The First of September
- L. Adams
- Sep 1, 2023
- 1 min read

Exactly 30 days until the nuptials. The days will continue on as they have been--sunrise to noon high sun to sunset to night to sunrise--folding into the past until the end of time. The first of October will live and die the same as the rest. Everything stays so much the same and yet, everything changes. I've been thinking of that step into marriage. One second single, the next espoused. This mesh of life. I am equal parts terrified and excited. Will I be a good wife? But I am going to be with my best friend, my favorite person. Lord, I trust you.

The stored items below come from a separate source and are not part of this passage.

Surrogate-model predictions for real and hypothetical materials (not first-principles results).

- melt-quenched amorphous Se-Te-Sn-Ag (33 at.% Te, 24 at.% Sn and 7 at.% Ag, balance Se): ML-r2SCAN+rVV10 (remark: a learned potential made the glass) density 5.7 g/cm³
- In0.0625Ga0.9375P0.5625Sb0.4375/CdxMg1−xS (x = 0.5625) heterojunction grown on GaAs(001): ML-HSE06 + SOC (remark: this method failed a lab check) hole barrier from the first layer into the second 2.1 eV
- FeSi2 (Cmce), point defect H_i, in the growth that favours it most: ML-r2SCAN with HSE06 band edges (remark: further charges may be stable) formation energy with Fermi level in mid gap 1.5 eV
- Co3Se4 (P6_3/m): ML-DFT (r2SCAN) mean linear thermal expansion at 300 K 12 ppm/K
- Bi14MoO24 (P1): ML-DFT (r2SCAN) hole mass 8 m_e
- La12OCl34 (Pm): ML-hybrid DFT (HSE06) predicted band gap 5.4 eV
- a-Fe-Co-Ni-Nb (25 at.% Co, 24 at.% Ni and 11 at.% Nb, balance Fe): ML-DFT (r2SCAN) (remark: a learned potential made the glass; the modulus is about 15% above a fully relaxed glass's) Young's modulus 147 GPa
- RbNdH16C14O13 (Pc): ML-hybrid DFT (HSE06) (remark: 4f levels left out) predicted band gap 4.2 eV
- melt-quenched amorphous As-Sb-Ge-S (16 at.% Sb, 16 at.% Ge and 6 at.% S, balance As): ML-r2SCAN+D3 (remark: a learned potential made the glass) formation energy 0.0 eV/atom
- Ba9ZnCdSn6Sb16 (R3): ML-r2SCAN+rVV10 mean electron mass 0.6 electron masses
- NaYGaSbO6 (Pc), point defect Ga_Y: ML-r2SCAN with HSE06 band edges (remark: further charges may be stable) transition level above valence band (+1/0) 0.9 eV
- MgGa2Te4 (I4/m), temperature: 300: ML-r2SCAN+rVV10 mean lattice thermal conductivity with one isotope of each element at 300 K by the Boltzmann equation in r2SCAN 3 W/(m K)
- HfV2O5 (Cc), at 300 K: ML-r2SCAN+U isotopically pure lattice thermal conductivity 9 W/(m K)
- Sc4Pd2AgZn (R-3m): ML-DFT (r2SCAN) energy of formation -0.6 eV per atom
- Ga3Ru3Rh14 (C222): ML-r2SCAN, from the Fermi surface mean plasma frequency 3.8 eV
- ZnSn2O5 (Cmcm), point defect H_i, in the growth that favours it most: ML-r2SCAN with HSE06 band edges (remark: further charges may be stable) formation energy with Fermi level in mid gap -0.6 eV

Estimates, from a fitted model

Each compound, then its ML-estimated fundamental band gap [eV]
LiNb0.23Sb0.77O3 is 3.95
In0.7Ga0.3N (P63mc) is 1.40
DyLiS2 is 3.37
Tl4Ge5Pb2SeS14 is 2.06
KY(WO3)2 is 0.87
Al2CuKSe4 is 2.52
Ba2GdPO6 is 5.72
Mn2P3Cl is 0.92
Al0.14Cd0.86Sb0.1Te0.9 is 1.42
ZnIn0.8Al0.2GaSe2S2 is 2.73
Na1.5Cs0.5O is 3.03
Sr0.61Li0.39S is 2.73
Nd3WO7 is 2.45
Ag1.8Cu0.2WS4 is 2.01
CoC2(ON)2 is 3.86
Ca2GeS4 is 2.96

# Machine-learning estimates for known or invented materials (not calculations)

- monoclinic BrLuSe (P21/c, no. 14): ML-r2SCAN+rVV10 electron band mass 0.95 m0
- BiAsO3 (R3m): ML-r2SCAN electron band mass 0.58 m0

# ML estimates for materials that may not exist (not first-principles results)

ML-r2SCAN run on monoclinic Ta2Ni3S8 (Cm) finished: highest phonon frequency = 427 cm-1
ML-r2SCAN run on MoSe3 (P6/mmm) finished: longitudinal sound speed = 3.6 km/s
ML-r²SCAN+U run on monoclinic Mg5NiW4O11 (C2/c) finished: lead of parallel spins over the best other order = -132 meV per magnetic atom
ML-r²SCAN+rVV10 and r²SCAN run on orthorhombic La3AlS6 (Cmc21) finished: electron polaron mass = 2.0 m_e
ML-r2SCAN run on orthorhombic Cs2PdS2 (Immm), absolute temperature 300 K finished: four phonon percent of heat carrying phonons scattering = 13
ML-r²SCAN shifted to the HSE06 gap + SOC run on trigonal Sr2Be2O2TeSe (P3m1) finished: refractive index at long wavelengths = 2.1
ML-r²SCAN+U run on trigonal YCdCr2O8 (P3m1) finished: formation energy with spin-orbit coupling = -2.1 eV/atom
ML-r2SCAN run on YMg19Au7 (P31c) finished: resistivity times mean free path along worst axis = 25 ×10⁻¹⁶ Ω m²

Task: estimate the ML-r²SCAN result for a Mo3Ta/a-SiO2 gate stack (remark: a learned potential made the glass; this method failed a lab check).
Answer: EWF 3.99 eV

Task: estimate the ML-r²SCAN result for a crystalline W3Ta/a-Al2O3 gate stack (remark: a learned potential made the glass; this method failed a lab check).
Answer: EWF 4.24 eV

Task: estimate the ML-r²SCAN result for a crystalline TaTiN2/a-HfO2 gate stack, with 7 interfacial O atoms per nm² (remark: a learned potential made the glass; this method failed a lab check).
Answer: EWF 5.18 eV

Q: What does ML-r²SCAN give for a Tl3Pt/a-Al2O3 gate stack, with 2 interfacial O atoms per nm² (remark: a learned potential made the glass; this method failed a lab check)?
A: The EWF is 4.42 eV.

Task: estimate the ML-r²SCAN result for a Cr3Ir/a-HfSiO4 gate stack, with 4.5 interfacial O atoms per nm² (remark: a learned potential made the glass; this method failed a lab check).
Answer: EWF 4.91 eV

Q: What does ML-r²SCAN give for a largely disordered LaZr/a-ZrO2 gate stack (remark: a learned potential made the glass; this method failed a lab check)?
A: The EWF is 3.53 eV.

Task: estimate the ML-r²SCAN result for a crystalline IrPt/a-HfO2 gate stack (remark: a learned potential made the glass; this method failed a lab check).
Answer: EWF 5.28 eV

Task: estimate the ML-r²SCAN result for a crystalline AgIr/a-HfO2 gate stack (remark: a learned potential made the glass; this method failed a lab check).
Answer: EWF 4.64 eV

{"compound": "K6MgPbS12Y4", "space_group": "No. 10", "system": "(001)-oriented surface", "method": "ML-r2SCAN", "ionization potential [eV]": 3.02}
{"compound": "CuLi3MoS9Ta", "space_group": "No. 65", "method": "ML-r2SCAN", "plasma frequency [eV]": 1.76}
{"compound": "HfPdSn(100) on top of hexagonal MoTe2(0001)", "method": "ML-r2SCAN+rVV10", "remark": "this method failed a lab check", "work of separation (WoS) [J/m^2]": 0.88}
{"compound": "AuBaGe3Sr", "space_group": "No. 69", "method": "ML-r2SCAN", "formation enthalpy [eV/atom]": -0.73}
{"compound": "Na2S", "space_group": "Fm-3m", "system": "interstitial Na", "method": "ML-DD-RSH-CAM", "remark": "further charges may be stable", "trap level Et − Ev (+/0) [eV]": 4.83}
{"compound": "HgO8Re2Tl", "space_group": "No. 1", "method": "ML-r2SCAN", "static relative permittivity": 8.9}
{"compound": "InO4Sb", "space_group": "No. 14", "system": "Se on the Sb site (Se_Sb), growth conditions most conducive to defect formation", "method": "ML-r2SCAN with HSE06 band edges", "remark": "further charges may be stable", "energy of defect formation with the Fermi level at the gap centre [eV]": 1.57}
{"compound": "SrHf(PS4)2", "space_group": "C2/m", "method": "ML-HSE06", "high-frequency dielectric constant": 4.80}
{"compound": "C14H32Br6P2Se", "space_group": "P-1", "system": "(001) surface", "method": "ML-r2SCAN+rVV10", "ionization potential [eV]": 5.28}
{"compound": "Sr3Lu5Si7Rh9", "space_group": "I4mm", "method": "ML-r2SCAN", "plasma frequency [eV]": 2.60}
{"compound": "Bi in Ta at 600 K", "method": "ML-r2SCAN", "Gibbs free energy of grain boundary segregation [eV]": -0.74}
{"compound": "CaHf4O12RaSr2", "space_group": "No. 1", "system": "Ca_Sr + Sr_Ca antisite pair, charge: 0", "method": "ML-r2SCAN", "ΔE for site exchange of a nearby atom pair [eV]": 0.05}
{"compound": "Al5As3S3", "space_group": "No. 8", "method": "ML-r2SCAN", "effective mass of holes [mₑ]": 0.81}
{"compound": "amorphous HfSiO4–CaSi interface", "method": "ML-r2SCAN", "remark": "a learned potential made the glass; this method failed a lab check", "effective workfunction Φ_eff [eV]": 3.68}
{"compound": "junction between GaSb and Al0.25In0.75As, (110) orientation, at the in-plane lattice constant of InP", "method": "ML-HSE06+SOC", "remark": "this method failed a lab check", "valence band offset of GaSb with respect to In0.75Al0.25As [eV]": 0.93}
{"compound": "Cu2O5S2Sc2Sr3", "space_group": "No. 139", "system": "neutral O vacancy (V_O), O-rich limit", "method": "ML-r2SCAN", "E_f [eV]": 6.16}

Estimates, from a fitted model

For each compound: ML-estimated direct gap [electron-volts]; ML-estimated band gap [eV]
Ge₀.₃₄Sn₀.₆₆O = 2.63 1.31
Ho₇AlHg₃O₁₅ = 3.91 3.64
Ge₀.₅₆Sn₀.₄₄S = 1.46 1.37
Ti2Sb2O7 = 3.35 2.99
Sb₄F₅ = 2.87 2.41
CdZnGe₂As₄ = 0.92 0.86
ZrNiSe₂ = 0.65 0.48
SrS3 = 2.52 2.48
Co2Te9O12 = 2.44 2.37
CaTaBr₇ = 2.90 2.66
BiPbI3Br2 = 2.22 2.03
CaGeN₂ = 4.43 3.71
Y₄N₂S₃ = 2.40 2.30
Ga₅Sb₂P₃ = 1.63 1.51
Hf₂AlBr₂N₃ = 3.67 3.25
Sr₉In₂Ga₆O₂₁ = 4.38 4.04
ZnAl₀.₂₂Co₁.₇₈O₄ = 2.88 2.12
In₀.₉₅Fe₀.₀₅As₀.₄₄Sb₀.₅₆ (No. 216) = 0.42 0.29
Li₂GeS₃ = 3.77 3.26
Na₃ZrWBrN₄ = 3.79 2.88
Al₁.₀₂In₁.₉₆Ga₀.₉₆₉Li₀.₀₅₁P₄ (No. 216) = 2.30 2.20
CrSCl = 1.94 1.62
Cr₂Os₂O₇ = 0.42 0.37
ZrO₃ = 4.99 4.65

God tells me He'll be with me until the days have stopped folding into the past, until there is only present, and then I'll be with Him. Marriage doesn't seem so scary when I wrap myself in that promise.
Enough, enough with the seriousness, she cried. The wedding planning is coming along nicely. I think of the things to be done and my heart does not fail within me. In plain English, I am not overwhelmed. I have the time in the morning to turn my face into the sun strands; time to drink peach tea with the basil syrup my friend gave to me; time to laugh with my sister over a baking fail; time to embrace the birth of fall. But oh, Ohio is calling and I am going.
I hope this September will be good to all of you. Nostalgic and golden and smiling. Hugs.
Bee you ti full.
also. It was nice to see this from you. 🦔
“Nostalgic & golden & smiling.” How did you sum up September so well? ☀️🤎🍁🐿️
i am not even going to try to write without metaphors. how tragic would that be? i live in metaphors.
Nothing like the first of September to drag up a blog.